-- WHAT IS NEEDED --
Reproduce all lines of the listing below in which the word "cell" occurs.

-- SUPPLIED INFORMATION --
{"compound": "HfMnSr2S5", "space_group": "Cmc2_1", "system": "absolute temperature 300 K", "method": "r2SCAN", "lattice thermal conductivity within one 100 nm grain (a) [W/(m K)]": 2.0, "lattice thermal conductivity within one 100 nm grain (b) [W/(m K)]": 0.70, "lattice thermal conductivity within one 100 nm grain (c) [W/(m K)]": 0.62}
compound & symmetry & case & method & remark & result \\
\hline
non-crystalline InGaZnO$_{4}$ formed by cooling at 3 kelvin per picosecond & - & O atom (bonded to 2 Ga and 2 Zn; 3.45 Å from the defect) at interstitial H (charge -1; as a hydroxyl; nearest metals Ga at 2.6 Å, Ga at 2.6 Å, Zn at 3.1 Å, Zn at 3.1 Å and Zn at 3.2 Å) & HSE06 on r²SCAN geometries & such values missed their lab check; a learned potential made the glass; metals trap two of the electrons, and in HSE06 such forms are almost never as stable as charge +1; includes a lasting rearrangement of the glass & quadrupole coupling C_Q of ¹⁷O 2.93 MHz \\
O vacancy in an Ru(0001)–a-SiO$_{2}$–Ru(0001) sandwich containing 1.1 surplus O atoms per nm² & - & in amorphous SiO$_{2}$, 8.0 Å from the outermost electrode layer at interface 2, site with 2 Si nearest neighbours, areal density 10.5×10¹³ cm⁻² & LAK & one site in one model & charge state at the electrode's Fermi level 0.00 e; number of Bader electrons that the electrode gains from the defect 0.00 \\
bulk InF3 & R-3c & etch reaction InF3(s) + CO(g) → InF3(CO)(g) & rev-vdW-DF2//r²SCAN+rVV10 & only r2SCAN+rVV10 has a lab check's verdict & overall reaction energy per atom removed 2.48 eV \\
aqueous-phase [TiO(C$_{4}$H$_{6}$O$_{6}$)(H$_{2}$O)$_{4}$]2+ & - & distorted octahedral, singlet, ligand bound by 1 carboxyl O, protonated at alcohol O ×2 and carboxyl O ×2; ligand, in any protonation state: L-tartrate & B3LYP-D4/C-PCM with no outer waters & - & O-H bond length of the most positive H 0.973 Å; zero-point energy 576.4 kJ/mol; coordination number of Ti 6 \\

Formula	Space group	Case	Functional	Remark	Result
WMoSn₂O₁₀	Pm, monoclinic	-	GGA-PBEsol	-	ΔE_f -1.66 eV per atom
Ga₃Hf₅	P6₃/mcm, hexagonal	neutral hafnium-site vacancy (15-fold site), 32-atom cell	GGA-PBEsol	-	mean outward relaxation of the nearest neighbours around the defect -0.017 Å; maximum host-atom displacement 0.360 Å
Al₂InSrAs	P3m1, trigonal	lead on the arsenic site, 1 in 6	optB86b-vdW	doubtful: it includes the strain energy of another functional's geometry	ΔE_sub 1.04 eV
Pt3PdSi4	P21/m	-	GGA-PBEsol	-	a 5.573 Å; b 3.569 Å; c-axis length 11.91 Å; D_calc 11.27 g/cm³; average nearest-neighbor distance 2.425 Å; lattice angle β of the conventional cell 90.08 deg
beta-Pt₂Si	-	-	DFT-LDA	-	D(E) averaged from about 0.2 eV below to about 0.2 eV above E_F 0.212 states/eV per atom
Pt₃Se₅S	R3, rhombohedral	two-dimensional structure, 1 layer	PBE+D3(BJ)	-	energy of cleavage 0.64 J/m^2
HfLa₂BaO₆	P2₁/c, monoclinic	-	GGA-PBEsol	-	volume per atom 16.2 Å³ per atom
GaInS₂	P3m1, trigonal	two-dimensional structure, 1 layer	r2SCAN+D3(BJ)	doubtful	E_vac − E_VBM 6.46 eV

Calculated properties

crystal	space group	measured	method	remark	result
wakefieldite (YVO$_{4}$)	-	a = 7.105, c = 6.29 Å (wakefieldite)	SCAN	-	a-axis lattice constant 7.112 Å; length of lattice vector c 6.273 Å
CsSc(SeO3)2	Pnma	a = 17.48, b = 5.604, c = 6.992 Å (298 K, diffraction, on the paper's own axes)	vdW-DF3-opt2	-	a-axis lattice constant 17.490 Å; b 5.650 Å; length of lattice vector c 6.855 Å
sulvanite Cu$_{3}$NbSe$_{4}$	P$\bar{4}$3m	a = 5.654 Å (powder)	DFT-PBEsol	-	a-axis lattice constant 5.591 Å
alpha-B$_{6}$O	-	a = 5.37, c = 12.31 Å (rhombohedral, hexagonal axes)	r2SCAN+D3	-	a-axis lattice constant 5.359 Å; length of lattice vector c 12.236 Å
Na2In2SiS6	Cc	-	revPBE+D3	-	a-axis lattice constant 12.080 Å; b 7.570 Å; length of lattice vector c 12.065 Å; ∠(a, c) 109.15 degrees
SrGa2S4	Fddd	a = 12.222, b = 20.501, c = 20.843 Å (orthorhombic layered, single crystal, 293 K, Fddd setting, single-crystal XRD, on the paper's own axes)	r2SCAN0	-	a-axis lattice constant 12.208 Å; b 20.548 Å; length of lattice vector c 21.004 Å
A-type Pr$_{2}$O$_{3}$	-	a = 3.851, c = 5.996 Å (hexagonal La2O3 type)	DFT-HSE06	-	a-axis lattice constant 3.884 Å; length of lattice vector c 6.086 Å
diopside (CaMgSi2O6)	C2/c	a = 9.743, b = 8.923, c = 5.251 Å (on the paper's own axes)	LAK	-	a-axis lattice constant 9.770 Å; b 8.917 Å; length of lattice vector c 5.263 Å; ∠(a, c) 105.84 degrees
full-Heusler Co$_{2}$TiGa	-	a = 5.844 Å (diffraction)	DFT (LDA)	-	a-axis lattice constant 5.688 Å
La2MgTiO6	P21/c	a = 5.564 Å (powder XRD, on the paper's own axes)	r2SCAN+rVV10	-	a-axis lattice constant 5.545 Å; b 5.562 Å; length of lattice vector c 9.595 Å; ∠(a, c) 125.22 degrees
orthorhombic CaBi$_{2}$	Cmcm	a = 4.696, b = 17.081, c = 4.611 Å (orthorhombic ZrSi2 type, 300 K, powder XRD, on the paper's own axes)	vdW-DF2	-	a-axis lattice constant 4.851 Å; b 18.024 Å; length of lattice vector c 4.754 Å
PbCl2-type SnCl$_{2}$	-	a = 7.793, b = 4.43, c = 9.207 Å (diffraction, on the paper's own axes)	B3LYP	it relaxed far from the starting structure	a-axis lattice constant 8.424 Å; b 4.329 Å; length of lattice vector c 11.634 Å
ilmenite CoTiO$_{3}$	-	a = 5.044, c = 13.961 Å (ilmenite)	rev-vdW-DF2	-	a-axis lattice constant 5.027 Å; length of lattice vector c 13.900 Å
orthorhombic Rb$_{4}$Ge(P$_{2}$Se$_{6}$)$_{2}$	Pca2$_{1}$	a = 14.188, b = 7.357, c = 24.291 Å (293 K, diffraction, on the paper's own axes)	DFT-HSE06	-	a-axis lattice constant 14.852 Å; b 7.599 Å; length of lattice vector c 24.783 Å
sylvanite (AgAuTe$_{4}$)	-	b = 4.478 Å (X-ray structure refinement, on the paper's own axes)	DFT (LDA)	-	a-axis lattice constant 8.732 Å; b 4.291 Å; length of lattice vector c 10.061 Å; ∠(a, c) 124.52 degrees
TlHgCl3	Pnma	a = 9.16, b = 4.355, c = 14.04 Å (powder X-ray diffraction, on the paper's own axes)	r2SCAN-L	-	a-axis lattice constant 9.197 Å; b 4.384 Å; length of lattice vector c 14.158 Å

-- RESULT BELOW --
Ga₃Hf₅	P6₃/mcm, hexagonal	neutral hafnium-site vacancy (15-fold site), 32-atom cell	GGA-PBEsol	-	mean outward relaxation of the nearest neighbours around the defect -0.017 Å; maximum host-atom displacement 0.360 Å
Pt3PdSi4	P21/m	-	GGA-PBEsol	-	a 5.573 Å; b 3.569 Å; c-axis length 11.91 Å; D_calc 11.27 g/cm³; average nearest-neighbor distance 2.425 Å; lattice angle β of the conventional cell 90.08 deg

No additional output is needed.